■ Work instructions: Every line of the following records that includes "machine" should be copied.

* * * * * * * * *

First-principles data

At the PBEsol level, PbZnTe2 in R-3m shows a formation energy per atom of -0.23 eV/atom.
At the PET-OMat-S (machine-learned potential) level, Co$_{4}$RuSi$_{5}$ in Cmmm shows a formation energy per atom of -0.42 eV/atom.
According to SOGGA11, SnFeLaN in P4/nmm (FM) (remark: doubtful: it includes the strain energy of another functional's geometry) has a formation energy per atom of -0.55 eV/atom.
At the rev-vdW-DF2 level, Ge$_{2}$TeSe$_{6}$ in C2/m shows a formation energy per atom of -0.08 eV/atom.
At the LDA level, Cr$_{3}$Ta$_{3}$Ge$_{2}$ in R32 (remark: doubtful: it includes the strain energy of another functional's geometry) shows a formation energy per atom of -0.14 eV/atom.
According to MACE-MPA-0+D3(BJ) (machine-learned potential), SnMg$_{4}$SiO$_{8}$ in P3m1 has a formation energy per atom of -2.64 eV/atom.
At the HSE06 level, RbMgAuTe2 in Cmme (remark: doubtful: it includes the strain energy of another functional's geometry) shows a formation energy per atom of -0.87 eV/atom.
According to r²SCAN+rVV10, PtSn$_{2}$Se$_{5}$S in Cm (remark: doubtful: it includes the strain energy of another functional's geometry) has a formation energy per atom of -0.48 eV/atom.
According to r²SCAN, Al$_{3}$Co$_{5}$ in Cmmm (remark: doubtful) has a formation energy per atom of -0.41 eV/atom.
According to r²SCAN, Si$_{3}$CGe$_{2}$ in P-4m2 has a formation energy per atom of 0.27 eV/atom.
At the vdW-DF2 level, Al$_{5}$IrPdSr in Imm2 (remark: doubtful: it includes the strain energy of another functional's geometry) shows a formation energy per atom of -0.70 eV/atom.
According to LDA, NaClF$_{6}$ in R-3 has a formation energy per atom of -1.39 eV/atom.
According to r²SCAN, AgCNO in Pnnm has a formation energy per atom of -0.21 eV/atom.
According to PBEsol, TiMoCo5Pt in Pmm2 has a formation energy per atom of -0.28 eV/atom.
According to LDA, BiSnAs$_{2}$ in R3m has a formation energy per atom of 0.04 eV/atom.
According to rVV10, Ni3Sn in I4/mmm (remark: doubtful: it includes the strain energy of another functional's geometry) has a formation energy per atom of -0.10 eV/atom. Measurements on Ni3Sn (P63/mmc) find a formation enthalpy of -93.8 kJ/mol, or -0.243 eV per atom.
According to N12, CuAg3Au3In5 in P3m1 has a formation energy per atom of 0.03 eV/atom.
At the r²SCAN level, Ta2V2CrRh in P-1 shows a formation energy per atom of -0.12 eV/atom.
According to HSE06, Ni2CuAl6 in Immm has a formation energy per atom of -0.39 eV/atom.
At the r²SCAN level, Hg4STe3 in R3m shows a formation energy per atom of -0.16 eV/atom.
At the MACE-MPA-0 (machine-learned potential) level, Hf3Cr2In3 in Immm (remark: not the ground state; doubtful: it relaxed to a cell whose proportions differ from the given one's by over 8%) shows a formation energy per atom of 0.06 eV/atom.
According to HSE06+D3(BJ), C9H8BrNS in P-1 (remark: doubtful: it includes the strain energy of another functional's geometry) has a formation energy per atom of 0.03 eV/atom.
At the PBEsol level, In$_{8}$AuSc$_{2}$ in P4/mmm shows a formation energy per atom of -0.29 eV/atom.
At the r²SCAN level, Ti3TaCo4Si4 in Pmm2 (remark: doubtful: it includes the strain energy of another functional's geometry) shows a formation energy per atom of -0.37 eV/atom.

* * * * * * * * *

■ Result of this task:
At the PET-OMat-S (machine-learned potential) level, Co$_{4}$RuSi$_{5}$ in Cmmm shows a formation energy per atom of -0.42 eV/atom.
According to MACE-MPA-0+D3(BJ) (machine-learned potential), SnMg$_{4}$SiO$_{8}$ in P3m1 has a formation energy per atom of -2.64 eV/atom.
At the MACE-MPA-0 (machine-learned potential) level, Hf3Cr2In3 in Immm (remark: not the ground state; doubtful: it relaxed to a cell whose proportions differ from the given one's by over 8%) shows a formation energy per atom of 0.06 eV/atom.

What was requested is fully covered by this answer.